Selected passage
┌──
So what have I used the Blackview MP80 for? What did I install? Well, I installed both the Laserpecker and Lightburn software I use for my engravers. Both worked great. I didn’t notice much difference from when I used the same devices and software on my much beefier laptop.  Of course, I’ve used it to browse the internet, watch some videos in 1080 HD, stream a movie and some music. I even installed RetroArch, a game emulation app, and played some Nintendo Gamecube and PSP games. I was pleasantly surprised by how well they ran. I’ve done the same thing with Raspberry PIs in the past and never got them running smoothly. I even connected an old Xbox 360 controller and Nintendo USB Gamecube controller to the MP80. Both worked flawlessly. I’ve also done some very basic photo editing on it using the Windows photo editor which admittedly isn’t very feature-rich but did what I needed it to do. The pictures in this review were edited on the little MP80. I’m even using it to write and submit this review. I even partitioned the drive and installed Zorin Linux on it so I could dual-boot it. I’m by no means a Linux guru but I do like to check out different distros now and then.
└──
Problem to work on
Name every piece of software, operating systems included, that the Blackview MP80 review above says the writer installed.

Data block
┌──
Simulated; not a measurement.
{"material": "Pm-3m ErMg(110) on P-3m1 Co₂AlSi₂(11-20)", "family": "joints between two conductors", "design": {"substrate": "Co2AlSi2", "film": "ErMg", "fit": 1}, "method": "One abrupt interface between two stoichiometric slabs in vacuum, at 0 K, with the film strained to the substrate. Indices are on the axes of each space group's standard setting. Each crystal was relaxed beforehand in r²SCAN+rVV10 in VASP. The learned potential PET-MAD ranked its faces and endings, and with D3 chose the arrangement, and but for magnetic metals and some other magnets set the film's thinning and inner displacements and each slab's far face, which DFT holds as they are. r²SCAN+rVV10 in our DFT code (PAW, 480 eV, dipole correction) relaxed up to 6 Å on each side of the interface, and the same atoms of each slab alone, for up to three pairs of endings. The values are those of the pair with the highest work of separation less the cost of its two cuts, which is the potential's less what the bare slabs gain in DFT.", "check_against_measurements": {"summary": "The works were compared with published values for 30 pairs. The 6 pairs of solid elements, whose values rest on estimated surface energies, were 0.27 J/m² off (root mean square), but the 24 of a metal on a carbide, nitride or boride, mostly measured as liquid drops and then raised by 28% (the median by which the solid metals' calculated surface energies exceed their liquids' measured surface tensions), were 1.3 J/m² too high on average, and their differences hardly beat predicting none (1.15 against 1.26 J/m²). The work functions of 41 faces, nearly all of elements, were 0.31 eV off, and 0.11 eV too low on average. Works between other compounds, and the distance, are unchecked. About a fifth of the library was added after this comparison: most of its magnets, ordered alloys and semimetals, every crystal of over 24 atoms, and those with Pr, Nd or a noble gas.", "properties": {"work of separation": {"bar": "missed, with an error in a change of 1.18 J/m², against a bar of 0.45 and 1.44 for predicting no change", "least_change_taken_as_resolved": "1.45 J/m²"}, "contact potential": {"bar": "missed, with an error in a change of 0.41 eV, against a bar of 0.30 and 0.82 for predicting no change", "least_change_taken_as_resolved": "0.45 eV"}}}, "known_limit": "Where our DFT code holds a lanthanide's 4f shell in the core, it uses pslibrary's PAW files with an added f projector. That projector was set by agreement with VASP, so a repeat in VASP isn't wholly independent.", "warnings": ["The 4f electrons of Er are held in the core, as for a trivalent atom, by pslibrary's PAW files with an added f projector that was set by agreement with VASP.", "Nothing tests how far the two crystals would react in time, or whether this interface could be grown. Other faces, endings or oxygen contents can give very different values."], "substrate": {"formula": "Co2AlSi2", "space_group": "P-3m1", "lattice_lengths_A": [3.884, 3.884, 4.58], "face": "(11-20)", "cells_in_the_ending": 1, "outer_planes_before_relaxing": "Co₂AlSi₂, Co₂AlSi₂ at 1.9 Å", "on_the_relaxed_bare_face": "each element's outermost atom lies at a depth of 0.0 Å for Al, 0.2 Å for Co and 0.2 Å for Si", "bare_work_function_eV": 5.0}, "film": {"formula": "ErMg", "space_group": "Pm-3m", "lattice_lengths_A": [3.749, 3.749, 3.749], "face": "(110)", "cells_in_the_ending": 1, "outer_planes_before_relaxing": "ErMg, ErMg at 2.7 Å", "on_the_relaxed_bare_face": "each element's outermost atom lies at a depth of 0.0 Å for Mg and 0.3 Å for Er", "note": "The lattice lengths are the unstrained crystal's, and the bare levels the strained film's.", "bare_work_function_eV": 3.76}, "fit": "3 cells of ErMg(110) on 2 of Co₂AlSi₂(11-20), with [1-11] along [1-100], in 61.6 Å² and 90 atoms; the film is strained by +3.6% and −0.2% in the plane and −0.4% along its normal", "values": {"work_of_separation_J_per_m2": 2.99, "shortest_distance_across_A": 2.46, "contact_potential_eV": -1.24}, "standard_errors": {}, "definitions": {"work_of_separation_J_per_m2": "The energy to part the interface into two relaxed slabs, with the film still strained.", "shortest_distance_across_A": "The shortest distance between an atom of the substrate and one of the film.", "contact_potential_eV": "The film's work function less the substrate's, on the bare faces that join."}, "search": ["the learned potential PET-MAD, with D3's dispersion, relaxed 32 placings, and has a work of separation of 2.98 J/m² for this one", "Co₂AlSi₂ ends, before relaxing and in one cell of its face, in Co₂AlSi₂, Co₂AlSi₂ at 1.9 Å", "ErMg ends, before relaxing and in one cell of its face, in ErMg, ErMg at 2.7 Å", "the potential has no spin, and was given Y in place of Er"], "other_endings": [], "bonding": "shortest distance across 2.46 Å (Er–Co, the film's atom first); contacts within 1.17 times their covalent radii and 0.7 Å of both atoms' shortest: Er–Co 6.5 per nm² at 2.46–3.27 Å, Mg–Si 6.5 per nm² at 2.74–2.91 Å, Mg–Al 3.2 per nm² at 2.77–2.78 Å, Mg–Co 6.5 per nm² at 2.88–2.91 Å, Er–Al 3.2 per nm² at 3.08 Å, Er–Si 3.2 per nm² at 3.14 Å", "structure": {"cell_A": [[0.0, 6.727, 0.0], [-9.161, 0.0, 0.0], [0.0, 0.0, 36.0]], "symbols": "Co Co Al Si Si Co Co Al Si Si Co Co Al Si Si Co Co Al Si Si Co Co Al Si Si Co Co Al Si Si Co Co Al Si Si Co Co Al Si Si Co Co Al Si Si Co Co Al Si Si Co Co Al Si Si Co Co Al Si Si Er Mg Er Mg Er Mg Er Mg Er Mg Er Mg Er Mg Er Mg Er Mg Er Mg Er Mg Er Mg Er Mg Er Mg Er Mg", "substrate_atoms": 60, "positions_from_the_learned_potential_A": [[-0.7, 1.11, 6.72], [-3.88, 5.63, 6.72], [-4.57, 3.36, 6.52], [-2.96, 1.06, 6.73], [-1.61, 5.67, 6.73], [-0.75, 4.46, 8.62], [-3.83, 2.26, 8.62], [-4.58, 0.0, 8.63], [-3.0, 4.48, 8.56], [-1.58, 2.25, 8.55], [-0.74, 1.12, 10.56], [-3.84, 5.61, 10.56], [-4.58, 3.36, 10.55], [-2.99, 1.13, 10.53], [-1.59, 5.59, 10.53], [-0.74, 4.48, 12.5], [-3.84, 2.25, 12.5], [-4.59, 0.01, 12.48], [-2.99, 4.49, 12.49], [-1.59, 2.24, 12.49], [-0.72, 1.1, 14.43], [-3.86, 5.62, 14.43], [-4.68, 3.41, 14.41], [-2.98, 1.11, 14.4], [-1.6, 5.62, 14.4], [-0.74, 4.45, 16.2], [-3.84, 2.29, 16.2], [-4.48, 0.03, 16.44], [-2.97, 4.43, 16.27], [-1.6, 2.29, 16.27], [-5.28, 1.11, 6.72], [-8.46, 5.63, 6.72], [-9.15, 3.36, 6.52], [-7.55, 1.06, 6.73], [-6.19, 5.67, 6.73], [-5.33, 4.46, 8.62], [-8.41, 2.26, 8.62], [-0.0, 0.0, 8.63], [-7.58, 4.48, 8.56], [-6.16, 2.25, 8.55], [-5.32, 1.12, 10.56], [-8.42, 5.61, 10.56], [-0.0, 3.36, 10.55], [-7.57, 1.13, 10.53], [-6.17, 5.59, 10.53], [-5.33, 4.49, 12.48], [-8.42, 2.23, 12.48], [-9.15, 6.72, 12.48], [-7.56, 4.49, 12.47], [-6.18, 2.23, 12.47], [-5.35, 1.12, 14.43], [-8.4, 5.61, 14.43], [-9.06, 3.32, 14.41], [-7.58, 1.1, 14.46], [-6.16, 5.63, 14.46], [-5.3, 4.49, 16.52], [-8.44, 2.23, 16.51], [-0.1, 6.7, 16.44], [-7.57, 4.47, 16.31], [-6.17, 2.25, 16.32], [-6.87, 6.72, 29.3], [-6.87, 3.36, 29.48], [-8.4, 2.24, 26.8], [-5.35, 1.12, 26.7], [-6.87, 6.72, 24.07], [-6.87, 3.36, 24.07], [-8.39, 2.3, 21.46], [-5.42, 0.99, 21.31], [-6.87, 6.72, 18.37], [-6.88, 3.35, 18.71], [-3.81, 2.24, 29.3], [-3.81, 5.6, 29.48], [-5.34, 4.48, 26.8], [-2.29, 3.36, 26.7], [-3.82, 2.24, 24.07], [-3.82, 5.6, 24.07], [-5.36, 4.4, 21.46], [-2.28, 3.36, 21.36], [-3.85, 2.18, 18.71], [-3.89, 5.5, 18.84], [-0.76, 4.48, 29.3], [-0.76, 1.12, 29.48], [-2.29, 6.72, 26.8], [-8.4, 5.6, 26.7], [-0.76, 4.48, 24.07], [-0.76, 1.12, 24.07], [-2.29, 6.73, 21.43], [-8.32, 5.71, 21.31], [-0.74, 4.53, 18.7], [-0.68, 1.22, 18.83]], "relaxed_positions_A": [[-0.7, 1.11, 6.72], [-3.88, 5.63, 6.72], [-4.57, 3.36, 6.52], [-2.96, 1.06, 6.73], [-1.61, 5.67, 6.73], [-0.75, 4.46, 8.62], [-3.83, 2.26, 8.62], [-4.58, 0.0, 8.63], [-3.0, 4.48, 8.56], [-1.58, 2.25, 8.55], [-0.74, 1.12, 10.56], [-3.84, 5.61, 10.56], [-4.58, 3.36, 10.55], [-2.99, 1.13, 10.53], [-1.59, 5.59, 10.53], [-0.74, 4.48, 12.52], [-3.84, 2.25, 12.52], [-4.58, 0.01, 12.48], [-2.98, 4.49, 12.48], [-1.6, 2.24, 12.48], [-0.72, 1.1, 14.44], [-3.86, 5.63, 14.44], [-4.67, 3.42, 14.42], [-2.98, 1.11, 14.4], [-1.6, 5.62, 14.4], [-0.74, 4.43, 16.25], [-3.84, 2.29, 16.25], [-4.47, 0.03, 16.42], [-2.98, 4.44, 16.28], [-1.6, 2.29, 16.28], [-5.28, 1.11, 6.72], [-8.46, 5.63, 6.72], [-9.15, 3.36, 6.52], [-7.55, 1.06, 6.73], [-6.19, 5.67, 6.73], [-5.33, 4.46, 8.62], [-8.41, 2.26, 8.62], [-0.0, 0.0, 8.63], [-7.58, 4.48, 8.56], [-6.16, 2.25, 8.55], [-5.32, 1.12, 10.56], [-8.42, 5.61, 10.56], [-0.0, 3.36, 10.55], [-7.57, 1.13, 10.53], [-6.17, 5.59, 10.53], [-5.32, 4.5, 12.49], [-8.42, 2.23, 12.49], [-9.16, 6.72, 12.48], [-7.56, 4.49, 12.47], [-6.18, 2.24, 12.47], [-5.35, 1.13, 14.44], [-8.4, 5.59, 14.44], [-9.07, 3.31, 14.42], [-7.58, 1.09, 14.45], [-6.16, 5.63, 14.45], [-5.3, 4.5, 16.54], [-8.44, 2.22, 16.54], [-0.11, 6.7, 16.42], [-7.57, 4.46, 16.3], [-6.17, 2.27, 16.3], [-6.87, 6.72, 29.19], [-6.87, 3.36, 29.38], [-8.39, 2.24, 26.7], [-5.34, 1.12, 26.6], [-6.87, 6.72, 23.97], [-6.87, 3.36, 23.97], [-8.38, 2.3, 21.42], [-5.41, 1.01, 21.26], [-6.87, 6.72, 18.35], [-6.87, 3.36, 18.71], [-3.81, 2.24, 29.19], [-3.81, 5.6, 29.38], [-5.34, 4.48, 26.7], [-2.29, 3.36, 26.6], [-3.82, 2.24, 23.97], [-3.82, 5.6, 23.97], [-5.36, 4.41, 21.41], [-2.29, 3.36, 21.31], [-3.84, 2.19, 18.71], [-3.89, 5.51, 18.83], [-0.76, 4.48, 29.19], [-0.76, 1.12, 29.38], [-2.29, 6.72, 26.7], [-8.4, 5.6, 26.6], [-0.76, 4.48, 23.97], [-0.76, 1.12, 23.97], [-2.29, 6.72, 21.38], [-8.33, 5.7, 21.26], [-0.74, 4.53, 18.7], [-0.69, 1.21, 18.83]], "largest_force_eV_per_A": 0.015}, "run_times": ["structure search with the learned potential PET-MAD and D3 (90 atoms): 193 s on 16 vCPUs (AMD EPYC).", "r²SCAN+rVV10 relaxation of a slab in our DFT code, 3 runs (30 to 90 atoms): 36 to 228 s each on 16 vCPUs (AMD EPYC, Intel Xeon).", "r²SCAN+rVV10 single point of a slab in our DFT code, 3 runs (30 to 90 atoms): 48 to 191 s each on 16 vCPUs (AMD EPYC, Intel Xeon)."]}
└──
Result below
Laserpecker, Lightburn, RetroArch, Zorin Linux